I've updated the SURBL Implementation Guidelines page slightly:
http://www.surbl.org/implementation.html
Implementation Guidelines
Here are some very brief guidelines for folks writing software to use SURBL lists: Your code should:
- Extract URIs from message bodies. (Extraction of URIs
from message bodies should ideally include full resolution of redirections into the final target domain name. This can be a non-trivial problem.) 2. Extract base (registrar) domains from those URIs. This includes removing any and all leading host names, subdomains, www., randomized subdomains, etc.
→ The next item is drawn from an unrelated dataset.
Learned estimates of DFT results for possibly hypothetical materials.

With ML-r²SCAN+U, we obtain for Ba2FeAsO6 (I-42d) (remark: without LO-TO splitting) a highest zone-center phonon frequency of 760 cm⁻¹. With ML-r²SCAN+U, we obtain for NaCu2Mo3O6 (P-1, triclinic) (remark: without LO-TO splitting) a highest zone-center phonon frequency of 673 cm⁻¹. With ML-DFT (r2SCAN), we obtain for Ga2SiTe5 (P42/m) (remark: without LO-TO splitting) a highest zone-center phonon frequency of 360 cm⁻¹. Calculations on Hf2Sc2TiIn (Cmcm) with ML-DFT (r2SCAN) (remark: without LO-TO splitting) yield a highest zone-center phonon frequency of 239 cm⁻¹. With ML-DFT (r2SCAN), we obtain for Ba2BiNbO6 (C2/m, monoclinic) (remark: without LO-TO splitting) a highest zone-center phonon frequency of 749 cm⁻¹. With ML-r²SCAN+rVV10, we obtain for ZrRu2O7 (P21/c) (remark: without LO-TO splitting) a highest zone-center phonon frequency of 806 cm⁻¹. Calculations on Zn2TaMoO6 (P-3c1, trigonal) with ML-r²SCAN+U+rVV10 (remark: without LO-TO splitting) yield a highest zone-center phonon frequency of 784 cm⁻¹. Calculations on CaSc2TiO6 (R3) with ML-DFT (r2SCAN) (remark: without LO-TO splitting) yield a highest zone-center phonon frequency of 682 cm⁻¹. Calculations on ZnAl2Te2Se2 (P1, triclinic) with ML-r²SCAN+rVV10 (remark: without LO-TO splitting) yield a highest zone-center phonon frequency of 360 cm⁻¹. Calculations on Ca2Dy3MgGa3S12 (P6_3, hexagonal) with ML-DFT (r2SCAN) (remark: without LO-TO splitting) yield a highest zone-center phonon frequency of 409 cm⁻¹. Calculations on Pb2TiO3 (P4mm) with ML-r²SCAN+U (remark: without LO-TO splitting) yield a highest zone-center phonon frequency of 671 cm⁻¹. With ML-r²SCAN+rVV10, we obtain for Ag4SiP8 (P2_1/m, monoclinic) (remark: without LO-TO splitting) a highest zone-center phonon frequency of 508 cm⁻¹. With ML-DFT (r2SCAN), we obtain for TlAl15Sn8O32 (P1, triclinic) (remark: without LO-TO splitting) a highest zone-center phonon frequency of 917 cm⁻¹. Calculations on CsCr5Se8 (C2/m, monoclinic) with ML-r²SCAN+rVV10 (remark: without LO-TO splitting) yield a highest zone-center phonon frequency of 294 cm⁻¹. With ML-DFT (r2SCAN), we obtain for Sr3Hf2B6O16 (P-1, triclinic) (remark: without LO-TO splitting) a highest zone-center phonon frequency of 1425 cm⁻¹. Calculations on HgBe3Te4 (P-43m, cubic) with ML-r²SCAN+rVV10 (remark: without LO-TO splitting) yield a highest zone-center phonon frequency of 480 cm⁻¹. Calculations on Ca2MnTiO6 (P2_1/c, monoclinic) with ML-r²SCAN+U (remark: without LO-TO splitting) yield a highest zone-center phonon frequency of 803 cm⁻¹. With ML-DFT (r2SCAN), we obtain for B3GaO6 (R-3, rhombohedral) (remark: without LO-TO splitting) a highest zone-center phonon frequency of 1480 cm⁻¹. Calculations on Ti3Cu4Pt2O14 (C2/m, monoclinic) with ML-r²SCAN+U (remark: without LO-TO splitting) yield a highest zone-center phonon frequency of 739 cm⁻¹. With ML-DFT (r2SCAN), we obtain for LiNdV4O12 (C2/c, monoclinic) (remark: without LO-TO splitting) a highest zone-center phonon frequency of 1025 cm⁻¹. With ML-r²SCAN+U, we obtain for Ge2WO5 (Immm, orthorhombic) (remark: without LO-TO splitting) a highest zone-center phonon frequency of 867 cm⁻¹. Calculations on Y3AsO7 (Amm2, orthorhombic) with ML-DFT (r2SCAN) (remark: without LO-TO splitting) yield a highest zone-center phonon frequency of 791 cm⁻¹. With ML-hybrid DFT (HSE06), we obtain for Sr2Al2O5 (Ima2) (remark: without LO-TO splitting) a highest zone-center phonon frequency of 842 cm⁻¹. With ML-DFT (r2SCAN), we obtain for Sr5Ti2N6 (P-1, triclinic) (remark: without LO-TO splitting) a highest zone-center phonon frequency of 776 cm⁻¹. With ML-DFT (r2SCAN), we obtain for Sr2BiScO6 (R-3, rhombohedral) (remark: without LO-TO splitting) a highest zone-center phonon frequency of 713 cm⁻¹. Calculations on FrV2SbO8 (P-3, trigonal) with ML-DFT (r2SCAN) (remark: without LO-TO splitting) yield a highest zone-center phonon frequency of 1002 cm⁻¹. Calculations on Mg2V6FeAs3O26 (R3, rhombohedral) with ML-r²SCAN+U (remark: without LO-TO splitting) yield a highest zone-center phonon frequency of 996 cm⁻¹. Calculations on LaBiN2 (P2_12_12_1, orthorhombic) with ML-DFT (r2SCAN) (remark: without LO-TO splitting) yield a highest zone-center phonon frequency of 648 cm⁻¹. With ML-DFT (r2SCAN), we obtain for Ba3YTc2O9 (P6_3/mmc, hexagonal) (remark: without LO-TO splitting) a highest zone-center phonon frequency of 800 cm⁻¹. Calculations on HgZnSnO4 (P4_122, tetragonal) with ML-DFT (r2SCAN) (remark: without LO-TO splitting) yield a highest zone-center phonon frequency of 634 cm⁻¹. Calculations on ZnTeO4 (P2/c, monoclinic) with ML-r²SCAN+U (remark: without LO-TO splitting) yield a highest zone-center phonon frequency of 786 cm⁻¹. With ML-DFT (r2SCAN), we obtain for Cu2MgGeSe3S (Cm, monoclinic) (remark: without LO-TO splitting) a highest zone-center phonon frequency of 350 cm⁻¹.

In order to determine the base domain it may be necessary to use a table of country code TLDs (ccTLDs) such as the partially-imcomplete one SURBL uses. 3. Not do name resolution on the domains. 4. Look up the domain name in the SURBL by prepending it to the name of the SURBL, e.g., domainundertest.com.sc.surbl.org then doing Address record DNS resolution. A non-result indicates lack of inclusion in the list. A result of 127.0.0.2 represents inclusion, i.e., probable spam. 5. Handle numeric IPs in URIs similarly, but reverse the octet ordering before comparison against the RBL. This is standard practice for RBLs. For example, http://1.2.3.4/ is checked as 4.3.2.1.sc.surbl.org.
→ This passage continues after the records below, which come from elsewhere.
## As3Rh4Se5 (10-11) surface (space group P3m1, No. 156)
ML-DFT-r2SCAN results
surface energy: 0.8 J/m^2

## HfMgO11Sc2Ta2 (space group C2/c, No. 15)
ML-DFT-r2SCAN results
electronic contribution to the dielectric constant from r2SCAN: 4.4

## face-centered cubic palladium, dilute La solute
ML-DFT-r2SCAN results
impurity solution energy relative to its pure element: -2.6 eV

## ordered Ba0.2Sr0.8O (space group I4/m, No. 87)
ML-r2SCAN+rVV10 results
E_f: -3.0 eV atom⁻¹

## amorphous Na2O-SiO2-TiO2 (molar ratio 51.5:34.8:13.6)
ML-DFT-r2SCAN results
remark: a learned potential made the glass
dielectric constant κ (static): 8

## amorphous Sb13As11Te76
ML-r2SCAN+D3 results
remark: a learned potential made the glass
form. energy: 0.1 eV atom⁻¹

## bcc V(110) on a rhombohedral B6P(10-11) substrate
ML-r2SCAN+rVV10 results
remark: this method failed a lab check
work of separation: 5.1 J/m^2

## amorphous Si57K33Sb10 oxide
ML-r2SCAN+rVV10 results
remark: a learned potential made the glass
Young's modulus: 40 GPa

## largely disordered Ni3Zr on top of HfSiO4
ML-DFT-r2SCAN results
remark: a learned potential made the glass
rigid work of separation: 2.5 J/m^2

## amorphous Nb2Ti2O9 on GaN
ML-r2SCAN with hybrid band edges results
remark: a learned potential made the glass; this method failed a lab check
conduction band offset (CBO, Nb2Ti2O9 relative to GaN): 0.7 eV

## Y14InHg4Te9 (space group Imm2)
ML-r2SCAN+rVV10 results
E_f: -1.2 eV atom⁻¹

## Ni3O5Ti (10-1) surface (space group P1, No. 1)
ML-r2SCAN+U results
surface energy: 1.2 J/m^2

## C29H32Si4O4 (space group I-4, No. 82)
ML-DFT-HSE06 results
estimated band-gap energy: 5.0 eV

## ZrSiSe contact to ML MoSe2
ML-r2SCAN+rVV10 with HSE06 band edges results
remark: this method failed a lab check
barrier height Φ_Bn: 1.2 eV

## Ca0.5Pb0.5Zr0.5Ge0.5O3/NaSbO3 on BaTiO3(001)
an ML model of a dielectric-dependent hybrid + spin-orbit coupling results
remark: this method failed a lab check
valence band offset of Ca0.5Pb0.5Zr0.5Ge0.5O3 with respect to NaSbO3: 1.6 eV

## GaLuO4Zn (11-2) surface (space group P21/m, No. 11), from the bulk band edges
ML-DFT-r2SCAN results
ionisation energy: 6.4 eV

## Au(100) contact to ML Bi2Te3
ML-r2SCAN+rVV10 results
unrelaxed W_sep: 0.9 J/m^2

## Pt(111) contact to ML GeS
ML-r2SCAN+rVV10 results
unrelaxed W_sep: 2.3 J/m^2

## cubic ZnGa2O4(111) on a hexagonal InGaO3(0001) substrate
ML-r2SCAN+rVV10 results
remark: this method failed a lab check
work of separation: 2.1 J/m^2

## C16H14O10 (space group P-1)
ML-r2SCAN+rVV10 results
effective mass of electrons: 5 mₑ

## ordered SrZr0.5Ti0.5O3 (space group Fm-3m, No. 225), Ti_Zr
ML-DFT-HSE06 results
remark: further charges may be stable
(0/1-) level relative to the valence band maximum: 3.8 eV

## Cu8O18Si3Sr5Zn3 (space group Cmc21, No. 36), Si and Zn on each other's sites, charge: 0
ML-DFT-r2SCAN results
antisite pair formation energy (nearby sites): 2.2 eV

## CuPd(110) on HfO2(111) (baddeleyite structure)
ML-r2SCAN+rVV10 with HSE06 band edges results
barrier height Φ_Bn: 2.2 eV

## Na8O6Sn (space group R-3, No. 148), V_O
ML-r2SCAN with HSE06 band edges results
remark: further charges may be stable
(1+/0) level relative to the valence band maximum: 2.7 eV

## Fr2Pd3S4 (space group Fmmm, No. 69)
ML-r2SCAN+rVV10 results
bulk modulus: 29 GPa

## Pt3Te4 on top of Si(111), with segregated La
ML-r2SCAN with HSE06 band edges results
remark: this method failed a lab check
barrier height Φ_Bn: 0.5 eV

## CuNdS2 (space group P21/c, No. 14), Mg_Nd, defect formation energy minimized over growth conditions
ML-r2SCAN with HSE06 band edges results
remark: further charges may be stable
formation energy (E_F = E_g/2): 0.7 eV

## Gd2AgTe (space group P21/m), (20-3) surface
ML-r2SCAN+rVV10 results
work function φ: 3.4 eV

## Yb2In8Sn3Ir15Pt2 (space group P31m)
ML-DFT-r2SCAN results
bulk modulus: 192 GPa

## MnPd2Cd (space group I4/mmm)
ML-DFT-r2SCAN results
elastic shear modulus: 53 GPa

## amorphous TiO2-doped SiO2 (13 mol% TiO2)
ML-DFT-HSE06 results
remark: a learned potential made the glass
estimated band gap E_g including band-tail states: 5.4 eV

## trigonal BeF2(10-11) on a cubic GaSb(100) substrate
ML-r2SCAN+rVV10 results
remark: this method failed a lab check
work of separation: 0.5 J/m^2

SURBL lists unusually have both names and numbers in the same list. For example, 2.0.0.127 and test.surbl.org and similar actual spam domains and addresses are both in all SURBL lists. Numbered addresses in SURBLs should have occurred in spams as numbers, e.g.: literally http://1.2.3.4/.
Would still like comments about anything I may have left out or anything else before I announce it.
Thanks,
Jeff C.